Schnitz a delicious recipe, I promise
The crispiest cauliflower schnitzel with mustard chive mayo, and London pasta heaven
As a non-meat eater (mostly), I sometimes miss out on fun-sounding things like schnitzel. Even the word is fun - schnitzel. Usually I balk at the idea of cauliflower masquerading as meat, boring! But honestly I promise this one’s nice. Mostly because of the fried crispy coating, I’m not going to lie, but it’s still good.
All that fried stuff needs something tangy to cut through it all, which is why I’ve given mayo a jazzy makeover with some wholegrain mustard and chives. You could have it on its own as a light lunch, but I like these with a zesty little salad (think Austrian vibes) and fat chips, or mash if you prefer trad schnitzel accompaniments. PS please send me pics on Instagram if you ever make anything from the newsletter, I love seeing it!
Cauliflower schnitzel with mustard chive mayo
Serves 2
1 cauliflower
3-4 tbsp neutral oil (vegetable or sunflower work best)
2 tbsp cornflour
1 egg
150g breadcrumbs (see tip)
1 tsp paprika
2 tbsp mayonnaise
2 tsp wholegrain mustard
a small handful of fresh chives
1/2 a lemon
Preheat the oven to 180C. Remove the leaves from your cauliflower and trim the stem. Slice into four 1/2 inch thick slices. You’ll definitely have some cauli left over, so just save that for another recipe!
Tip your cornflour onto a small plate and season with salt and pepper. Crack the egg into a wide shallow bowl and beat, and place your breadcrumbs (see tip) onto another small plate. Mix the paprika and some salt and pepper into the breadcrumbs.
Heat the oil in a large deep-sided frying pan, then get to coating your cauliflower. Dip the cauliflower in the cornflour and coat thoroughly, then the egg, then the breadcrumbs. Having one hand as your ‘dry’ hand and one as your ‘wet’ will help you to not get eggy flour all over your fingers…
Once the oil is hot (you can test this by dropping a small piece of bread into the oil and seeing if it sizzles) place your cauliflower steaks into the pan and fry for 3-4 minutes. Flip using a fish slice or tongs and fry for another 3-5 minutes.
Then, transfer the steaks to a baking tray and bake for 15 minutes until the cauliflower is cooked through.
Meanwhile, whip up your mayo by mixing the mayonnaise and mustard in a bowl, then finely chopping and adding the chives.
Serve the schnitzel with a squeeze of lemon and a generous dollop of the mayo. A zesty salad and a few chips wouldn’t go amiss here either.
It’s no secret that fresh pasta has been having a moment in London for long enough that I’m not even sure that it’s a ‘moment’ anymore.
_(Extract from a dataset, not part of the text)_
- Hg$_{0.375}$Mg$_{0.625}$S$_{0.8125}$Te$_{0.1875}$/Zn$_{0.25}$Cd$_{0.25}$Mg$_{0.5}$Se heterojunction, strained to InP (001): HSE06+SOC conduction band offset (Zn$_{0.25}$Cd$_{0.25}$Mg$_{0.5}$Se relative to Hg$_{0.375}$Mg$_{0.625}$S$_{0.8125}$Te$_{0.1875}$) 0.519 eV, valence band offset (Hg$_{0.375}$Mg$_{0.625}$S$_{0.8125}$Te$_{0.1875}$ relative to Zn$_{0.25}$Cd$_{0.25}$Mg$_{0.5}$Se) 0.211 eV, theoretical bandgap of Hg$_{0.375}$Mg$_{0.625}$S$_{0.8125}$Te$_{0.1875}$ 1.829 eV, theoretical bandgap of Zn$_{0.25}$Cd$_{0.25}$Mg$_{0.5}$Se 2.560 eV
Ti2NbVSi3Pd in Pmm2, superlattice with a 1 + 1 repeat; optB86b-vdW; density of states within about 0.4 eV of the Fermi energy: 0.681 states/eV per atom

And d’you know what? Good. Because it’s delicious, and I’ve been lucky enough to sample five tasty pastas in the past week that I will share with you now:
I’m going to start with a classic": Padella’s pici caio e pepe. It’s famed because it’s great, it’s peppery, cheesy and has that spongey bite that only pici can give. Go get it.
Another lovely entry from Padella: the tagliarini with Dorset crab, chilli and lemon. I love crab and I won’t hear a word against it, and I love it more when it’s with pasta. Get some bread to mop up the nice crabby bits at the end.
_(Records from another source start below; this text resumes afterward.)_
First-principles data

NiIrCoRuSi8 [#25] was studied in PET-OMat-S (machine-learned potential), where its volume equals 14.3 Å³ per atom.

Simulation summary

vacant O site near the boundary between non-crystalline Al2O3 and non-crystalline In3GaZn2O8, 0.4 Å from interface 2 in a-Al2O3, coordinated by 2 Al and 2 Zn | HISS (remark: one site in one model; shallow levels aren't counted; a lower structure may be missing) | stable charge across the gap of amorphous In3GaZn2O8: 2 e
O_i defect in amorphous In-Ga-Zn oxide, cation ratio In:Ga:Zn = 1:3:2, site average, EF at the conduction-band edge, referenced to ½O2 | HSE06 (relaxed in HSE06) (remark: a learned potential made the glass; not checked against measurements, and a related check on crystals missed) | formation energy (charge 0): 1.01 eV | formation energy (charge -1): 0.12 eV | formation energy (charge -2): -1.61 eV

Computed values

We ran r2SCAN meta-GGA on In2ZnCu2S5 in Cm, monoclinic and found that its enthalpy of formation is -0.70 eV/atom. When Y5Lu11O24 in C2, monoclinic is calculated with r2SCAN meta-GGA, the enthalpy of formation is -3.86 eV/atom. When Cu3Ag3P2S8 in P1, triclinic is calculated with r2SCAN meta-GGA, the enthalpy of formation is -0.31 eV/atom. We ran r2SCAN meta-GGA on B4C in Cm, monoclinic and found that its enthalpy of formation is -0.13 eV/atom. As measured, B4C (R-3m) has a formation enthalpy of -71 kJ/mol (298 K).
At the DFT-r2SCAN level, PtPdNi2Ge4 (Pm) shows a d_min(Pt–first shell) of 2.410 Å and a longest Pt–neighbour distance in the first coordination sphere of 2.927 Å.
At the rev-vdW-DF2 level, Sn3PtSe8 (C2/m, monoclinic) shows a d_min(Pt–first shell) of 2.537 Å and a longest Pt–neighbour distance in the first coordination sphere of 2.540 Å.
At the DFT-PBE level, Mn5Pt2Pd3 (P2/m, monoclinic) shows a d_min(Pt–first shell) of 2.699 Å and a longest Pt–neighbour distance in the first coordination sphere of 2.986 Å.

Last one from Padella, honest. This cavatelli with broccoli, garlic, chilli and anchovy was simple Italian fare at its best (with loads of parm, of course), and this nutty little pasta shape might just be a new favourite.
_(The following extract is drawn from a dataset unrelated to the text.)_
Within the study of a defect (r2SCAN+rVV10, against HSE06's band edges, with one trapped carrier's self-interaction removed), Li at the Mg position (LiMg) in orthorhombic Mg₂Cd₂TeS₃ in Pmn2₁ is found to have a defect formation energy E_f (EF at midgap, most favorable chemical potentials) of 0.31 eV.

Computed values

AgIn (space group C2/m) by WC → DOS within ~0.2 eV of E$_F$ 0.316 states/eV per atom, mean magnitude of the group velocity on the Fermi surface 12.12 10⁵ m/s
antimony selenide (space group C2/m) by MACE-MPA-0 (machine-learned potential) (remark: doubtful: it includes the strain energy of another functional's geometry) → E$_f$ -0.20 eV/atom; vs experiment: Sb2Se3 (Pnma): formation enthalpy = -0.2651 eV/atom (powder, 298.15 K, direct-synthesis block calorimetry)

Taking a trip into soho now with Pastaio’s cavolo nero, ricotta salata, e.v.o oil, chilli, paccheri. Ever since my trip to Sicily last September, I have been verry into ricotta salata (niche, I know) and it’s hard to find on menus in London, so I was glad to be chowing down on this.
I can’t remember what this one was called, but I know it involved ricotta, sage and lots of butter and parmesan so naturally it was delicious.
Thanks for reading, and I intend to continue my pasta pilgrimage until I’ve tasted every bowl in London.